Book covers are the most beautiful splash of colour and warmth a wall can have. I think of the Pantone tones of Adelphi, the white of Einaudi—just to name two. The Editions, displayed on tables inside the bookshop and in the shop windows, feel like three-dimensional projections of the books’ contents.
This project is also part of the Being Mutina initiative, which explores new ways of connecting space, art and culture. What was your experience, and what did it mean to have Luxemburg engage with this broader vision?
I had the immense pleasure of discovering the Being Mutina project during the Salone del Mobile. Like Alice in Carroll’s novel, I felt as though I had fallen into a new dimension. The explosion of a photographic image into space. For us, Luxemburg is the first room in the Being Mutina project.
What are the main challenges of designing a cultural space that is also a place for connection and encounter?
Over the past twenty years, our society has been constantly thrown forward like a marble flung by a slingshot. A bookshop, unlike theatres or libraries, is a cultural outpost with a strong commercial identity as well. This changes everything, especially in the age of online shopping.
A bookshop, like a small village bar where people meet to play cards or bowls, to have a glass of wine or chat about life, must be a place of passage.
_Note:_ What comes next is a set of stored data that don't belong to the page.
Simulation summary

r2SCAN predicts that hexagonal MgCrN2 (P63/mmc, #194) has a mean phonon frequency (Mg) of 368 cm-1, a mean phonon frequency (Cr) of 355 cm-1 and a mean phonon frequency (N) of 585 cm-1. r2SCAN+rVV10 gives tetragonal CuSbAs2 (I-42d, #122) a mean phonon frequency of 151 cm-1, a Debye temperature of the mean phonon frequency of 289 K, a widest phonon gap of 0 cm-1, a zero point energy of 28.0 meV/atom and an isochoric specific heat at 298 K of 0.283 J/(g K). r2SCAN gives rhombohedral B6C (R-3m, #166) a mean phonon frequency (B) of 717 cm-1 and a mean phonon frequency (C) of 763 cm-1. r2SCAN gives orthorhombic CaNb2O4 (Pbcm, #57) a mean phonon frequency (Ca) of 228 cm-1, a mean phonon frequency (Nb) of 288 cm-1 and a mean phonon frequency (O) of 467 cm-1.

DFT results

We ran PBE0-D3(BJ) on the gas-phase reaction TiCl3(OiPr) → TiCl3(OH) + propene (remark: not checked against measurements) and found that its reaction enthalpy at 298 K is 98.8 kJ/mol and its reaction entropy at a temperature of 298 K and a pressure of 1 bar is 187 J/(mol K).

We ran HSE06 + transition-state theory with a kT/h prefactor on a dangling bond on a Ga atom back-bonded to two As and one O, near the interface between Al2O3 and GaAs(001) terminated by Ga (0.5 Å into the GaAs from interface 2, the lower cation-terminated (001) face of GaAs against Al2O3, total charge 0, reaction: Ga• + HF → Ga-F + H) (remark: one path at one site in one model; the released atom ends up bonded, not free; not checked against measurements) and found that its log10 of the ZPE-corrected reverse rate constant in s⁻¹ at 125 °C is -4.0 and its log10 of the ZPE-corrected reverse rate constant in s⁻¹ at 400 °C is 3.2.

We ran hybrid DFT (HSE06) on B on Ga's site next to a vacancy of Ga in wurtzite GaN [P63mc] (charge -2, spin 1/2, about C1 symmetry, nucleus: Ga with 4 N at 1.92 to 2.00 Å, 3.26 Å from the atom with the most spin) (remark: the isotropic part lacks core polarization) and found that its smallest-magnitude principal value of the ⁶⁹Ga hyperfine tensor is -4.72 MHz, its intermediate-magnitude principal value of the ⁶⁹Ga hyperfine tensor is -5.96 MHz and its largest-magnitude principal value of the ⁶⁹Ga hyperfine tensor is -6.87 MHz.

We ran scalar-relativistic r2SCAN on the Ni–Sb pair (neutral atoms, isolated) (lowest electronic state found, the interaction energy over the bare nuclei's repulsion) (remark: not checked against measurements) and found that its φ(r = 0.3 Å) is 0.129, its φ(r = 0.35 Å) is 0.101, its φ(r = 0.4 Å) is 0.0810, its φ(r = 0.45 Å) is 0.0655, its φ(r = 0.5 Å) is 0.0520 and its φ(r = 0.6 Å) is 0.0332.

When calcium-doped wurtzite ZnO (25% of cation sites) ((0001) film at 0% biaxial strain, one quasi-random Zn36Ca12O48 cell) is calculated with r2SCAN+rVV10 (remark: not checked against measurements), the piezoelectric coupling coefficient kt^2 is 21.1 %.

We ran PBE0-D3(BJ)//ωB97X-D3(BJ) on gas-phase negative ion formation via e⁻ + Ga(O)H → GaH + O⁻ (remark: not checked against measurements) and found that its reaction threshold energy from thermochemistry at 0 K is 2.83 eV.

When polar orthorhombic (Pca21) HfO2 with Ca on 6.25% of the cation sites and Mo on 6.25% of the cation sites (stress-free, one quasi-random Hf28Ca2Mo2O64 cell, lowest unconstrained path found for polarization reversal in 32 formula units) is calculated with DFT (LDA) (remark: not checked against measurements; the saddle is unconfirmed), the energy barrier for polarization reversal is 32.6 meV per formula unit.

When a substrate-free HfO2 film with a thickness of 2 cation layers, cut parallel to the (001) plane of the polar Pca21 crystal (polar axis c, with 2 × (O replaced by 2 F) on each face per 26 Å² cell, faces named by its polarization as cut) is calculated with r2SCAN+rVV10 (remark: not checked against measurements; the film left that phase as it relaxed, and what it became depends on the search), the interlayer relaxation between cation layers 1 and 2 relative to the bulk (numbered from the positive polar surface) is 11.3 %.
According to r²SCAN, CaCoRh2B2 (Cmmm, no. 65) has a density of 7.41 g cm⁻³, an energy above the lowest-energy combination of other phases of 55 meV per atom, an atomization energy per atom of 5.54 eV atom⁻¹ and a DOS at the Fermi level of 0.29 per eV per atom.
At the r2SCAN+rVV10 level, AgIn2Te4 (I-4, no. 82) shows a magnetization M of 0.00 μB/atom.
According to r²SCAN, dolomite (CaMg(CO3)2) has a density of 2.88 g cm⁻³, an energy above the lowest-energy combination of other phases of -6 meV per atom and an atomization energy per atom of 5.93 eV atom⁻¹. In the lab, it shows a density of 2.87 g/cm³ (dolomite).
At the r²SCAN level, Cu2Al3AsSe4 (P-4m2, no. 115) shows a heat of formation of -0.72 eV atom⁻¹.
Computed values

Task: estimate the r²SCAN result for the (0001) facet of SrIr2P2 (space group P3_221, #154) (a half-occupied layer of Ir termination above P, from the bulk band edges).
Answer: ionization energy 4.0 eV

Task: estimate the HSE06 result for the (100) surface of Cu3V2O9(O2) (space group C2/m) (ending in 2 O over 4 Cu, from the bulk band edges).
Answer: ionization energy 6.6 eV

Q: What does HSE06 give for the (11-20) facet of AgC2N3 (space group P3_121, #152) (AgC2N4 (out of Ag3C2N4) termination above 2 C, 2 N, Ag3C2N4 and 2 C, from the bulk band edges)?
A: The ionization energy is 7.4 eV.

Q: What does HSE06 give for the (0001) facet of LaIr3Si7 (space group R-3c, #167) (3 Si termination above Ir3Si, from the bulk band edges)?
A: The ionization energy is 5.1 eV.

Q: What does HSE06 give for the (001) facet of ordered Hf0.75Ti0.25O2 (space group I-42m, #121) (2 O termination above HfTi, from the bulk band edges)?
A: The ionization energy is 8.8 eV.

Task: estimate the HSE06 result for the (001) facet of CsTiF4 (space group P4/nmm, #129) (a half-occupied layer of Cs termination above Cs, from the bulk band edges).
Answer: ionization energy 3.4 eV

Q: What does HSE06 give for the (100) facet of CuTi2O5 (space group C2/c, #15) (CuO termination above O, from the bulk band edges)?
A: The ionization energy is 7.2 eV.

Task: estimate the HSE06 result for the (100) facet of CoCr2Se4 (space group C2/m, #12) (Cr termination above Se, from the bulk band edges).
Answer: ionization energy 6.9 eV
Computed values

With r2SCAN+rVV10, we obtain for (1,3-cyclohexadiene)(p-cymene)ruthenium adsorbed on a full inhibitor layer of (dimethylamino)trimethylsilane (bound by SiMe3(NMe2) + H* → SiC3H9* + C2H7N; 0.7 per nm²) on SiOCH, modeled as methylated amorphous SiO2 with 2.8 Si-CH3 and 1.4 OH per nm² (1.45 nm² supercell) (remark: one patch of a glass that a learned potential made; the slab may have a lower form) a nearest-neighbor distance from the molecule's H to surface Si of 2.98 Å, a precursor Ru height relative to the top of the undisturbed layer (highest heavy atom) of 0.3 Å and a total Bader charge of the adsorbed molecule of 0.01 e.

Simulation summary

rhombohedral zinc germanium dinitride (ZnGeN2) in R3m, rhombohedral, point defect Ag_Zn, 14.3% Ag | r2SCAN+rVV10 | total magnetic moment per cell 1.074 μ_B | maximum local spin moment 0.165 μ_B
DFT results

At the r2SCAN level, Ni₂Os(CN)₆ in P3̄1m shows a formation energy of 0.22 eV/atom.
According to r2SCAN, KGaCr₂O₈ in C2/m has a formation energy of -1.97 eV/atom.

1. Ca2TeO5 (No. 15): r²SCAN effective electron mass at 2° to the a* axis 0.47 m_e, electron effective mass m_e* along the b direction 0.53 m_e, effective electron mass at 2° to the c direction 0.55 m_e
2. MgTeO3 (Pnma): r²SCAN effective electron mass in the c direction 0.85 m_e, electron effective mass m_e* along the b direction 0.96 m_e, effective electron mass in the a direction 0.98 m_e
3. Bi2CuS3 (P-1): r2SCAN+rVV10 effective mass of electrons at an angle of 10° to the crystallographic b axis 0.32 m_e, effective electron mass at 17° to the a* axis 0.79 m_e, m_e* at 9° from the ab-plane normal 5.9 m_e
4. La2AlVO6 (No. 14): r2SCAN+U electron effective mass m_e* along the b direction 1.4 m_e, effective electron mass in the a direction 2.3 m_e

DFT results

amorphous SiO2 with 4.1 OH per nm², reaction O-H* + WF6 → O-WF5* + HF (first ligand exchange), 1.45 nm² cell / HSE06-D3(BJ)//r²SCAN+rVV10 (remark: not checked against measurements; one patch of a glass that a learned potential made) / reactant adsorption energy (negative if bound) -0.65 eV / ΔE_rxn (separated reactants → separated products) 0.04 eV / reaction energy at the best site found, after byproduct desorption and relative to the separated reactants -0.41 eV / reaction energy ΔEr before product desorption, referenced to the separated reactants -0.41 eV / desorption energy E_des of the gaseous product 0.46 eV
H-terminated Si(100)-(2×1) (one H per dimer atom), etch step (*Si)2(*SiH)Si(CH3) + HF(g) → (*Si)2SiF(CH3) + *SiH2 (HF breaking the Si-Si dimer bond), 1.18 nm² cell / HSE06-D3(BJ)//r²SCAN+rVV10 with a ωB97M-V cluster correction (remark: not checked against measurements) / reactant adsorption energy (negative if bound) -0.15 eV / ΔE_rxn from isolated reactants to product -1.27 eV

First-principles data

## Pd2B [Pnnm], dilute Sc solute
r2SCAN results
ΔH$_{sol}$(Sc on Pd site): -0.82 eV
heat of solution of scandium on the palladium sublattice at the solubility limit: 1.72 eV
change in supercell volume on replacing one palladium atom with scandium: 6.0 Å^3
binding energy between a vacancy and substitutional scandium on the palladium site: 0.81 eV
Calculated properties

At the DFT (r2SCAN) level, MoSi2-type ZnTi2 in #139 shows a shear modulus μ of 60 GPa and a tensile modulus of 154 GPa.

According to DFT (r2SCAN), the (10-10) surface of Ir2In3 in P-3m1 has a surface formation energy of 1.21 J/m2.

At the DFT (r2SCAN) level, Ti16CoC8As7 in Amm2 shows a cell volume per atom of 13.2 A^3/atom.

According to an independent-particle absorption spectrum (r2SCAN+D4, shifted to HSE06's gap), TiGe16Si15S48 in #1 (gap: HSE06, wavelength: 589, thickness: 500) has a calculated absorption onset offset E_onset − Eg of 0.30 eV, a refractive index n (λ = 589 nm) of 2.63 and an optical birefringence at 589 nm of 0.206.

At the DFT (r2SCAN) level, LiPd7 in Fm-3m shows a shear modulus μ of 58 GPa and a tensile modulus of 156 GPa.

According to the study of doping limits (r2SCAN, against HSE06's band edges), SmScO3 in Pnma has an n-type doping limit below the conduction band minimum of 0.633 eV and an EF − EV at the p-type doping limit of 0.69 eV.

At the r2SCAN, against HSE06's band edges level, tellurium-site antimony in ZnCu2SiTe2Se2 in #5 shows a min(ET − EV, EC − ET) for the deepest defect level of 0.23 eV and an EA − EV of the dopant of 0.23 eV.

When NbLaO4 (C2/c) is measured, the optical gap is 4.35 eV (from a fit that allows for excitons, at an unstated temperature, by diffuse reflectance, on a powder). At the hybrid DFT (HSE06) level, tetragonal NbLaO4 shows a calculated VBM–CBM gap of 5.87 eV.

At the DFT (r2SCAN) level, a (112) slab of NbTiBi2NdO9 in #4 shows a surface formation energy of 0.97 J/m2.

According to DFT (r2SCAN), Lu31SbO32(O2)16 in Cm has a magnetic moment per atom of 0.00 μB/atom.

According to DFT (r2SCAN), interstitial F in Hf4CN3 in R-3m has an Eb of one added F atom of 0.31 eV, a change in cell volume induced by one extra fluorine atom of 11.6 Å3 and a net spin moment change of the simulation cell after inserting one fluorine atom of 0.00 μB.

According to derived from HSE06, and from the study of doping limits (r2SCAN+rVV10, against HSE06's band edges), BeCu2SiTe4 in #82 has an energy difference between the n-type and p-type doping limits of 0.73 eV.

According to hybrid DFT (HSE06), ZrBaTe3 in #62 has a calculated VBM–CBM gap of 0.31 eV.

At the the study of adsorption in HSE06 (starting from r2SCAN's structures) level, a (110) slab of Nb5As4 in #87 shows a HSE06 adsorption energy of H of 0.08 eV, a HSE06 adsorption energy of S of -1.01 eV and an E_ads(H) − E_ads(S) (HSE06) of 1.09 eV.

According to DFT (r2SCAN), ordered Hf1.5Ti0.5N in #12 has a magnetic moment per atom of 0.00 μB/atom.

In experiments on ZnCu2GeSe4 (I-42m), the density is 5.54 g/cm³ (tetragonal stannite, calculated from X-ray cell). At the DFT (r2SCAN) level, stannite-type ZnCu2GeSe4 shows a ρ of 5.54 g/cc, an energy relative to competing phases of 8 meV per atom and an atomization energy per atom of 3.34 eV per atom.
ScTi2Nb in P4/mmm, tetragonal by r²SCAN => cell volume per atom 19.4 Å3/atom
TiV2W5 in I4/mmm by r²SCAN => nearest-neighbour Ti–W distance 2.70 Å, nearest-neighbour V–W distance 2.70 Å, minimum W–W interatomic distance 2.70 Å
RaY2NiO5 in Immm, orthorhombic by r2SCAN+U shifted to the HSE06 gap => refractive index along the a axis at 589 nm 2.06, n (E ∥ b, λ = 589 nm) 2.05, index of refraction along c at a wavelength of 589 nm 2.09
Zr2TiIr2In3 in Amm2, orthorhombic by r²SCAN => shear modulus G 63.0 GPa, E-modulus 164 GPa, Poisson's coefficient ν 0.30, calculated density 10.3 g/cc, bulk modulus −V(∂P/∂V) 137 GPa, universal elastic anisotropy (A_U) 0.19
AgCu2TaS4 in P-42m by r²SCAN => energy offset between the first and second valence bands 0.00 eV
PdPtZn2 in Fm-3m, cubic by r²SCAN => cell volume per atom 14.0 Å3/atom
Rb2LiLuF6 in Fm-3m, cubic by r²SCAN => cell volume per atom 15.2 Å3/atom
LaMgSi in P4/nmm by r²SCAN => interband ε_2 at 0.5 eV 15, interband ε_2 at 0.75 eV 14, interband ε_2 at 1 eV 14, interband ε_2 at 1.25 eV 15, interband ε_2 at 1.5 eV 15, interband ε_2 at 2 eV 26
First-principles data

* Li3Sb (space group Fm-3m): DFT (PBEsol) bulk modulus B_0 34 GPa
* Li (space group Fm-3m): DFT (PBEsol) bulk modulus B_0 14 GPa; vs experiment: Li (bcc, Im-3m): bulk modulus 11.8 GPa
* Rb4BrCl3 (space group Pm-3m): PET-OMAD-S (machine-learned potential) bulk modulus B_0 15 GPa
* rock-salt BaO: DFT (LDA) bulk modulus B_0 86 GPa; vs experiment: bulk modulus 74.06 GPa (298 K, isothermal)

A decompression chamber from what weighs us down. A place one can stop by every day—not always to buy a book, but to talk, to leave having gained something emotionally or humanly. A place to meet readers and writers—and then share a coffee or a glass of wine. Thanks to Mutina, we even have our own small kitchen with a terrace—the smallest café on the square: twelve square metres of welcoming beauty.
What is, in your view, ceramics’ artistic and design potential today?
It is a potential for unity and communion. Ceramics is matter in its most elegant attire—matter becoming art. At the same time, art finds in ceramics its materiality and everyday beauty. In today’s overwhelming contemporary art world, ceramics offer an accessible expression that can reach a wider public.
How do you imagine the future of Luxemburg?
To answer that question, I can’t seem to find the right words—but I smile. A smile that contains everything.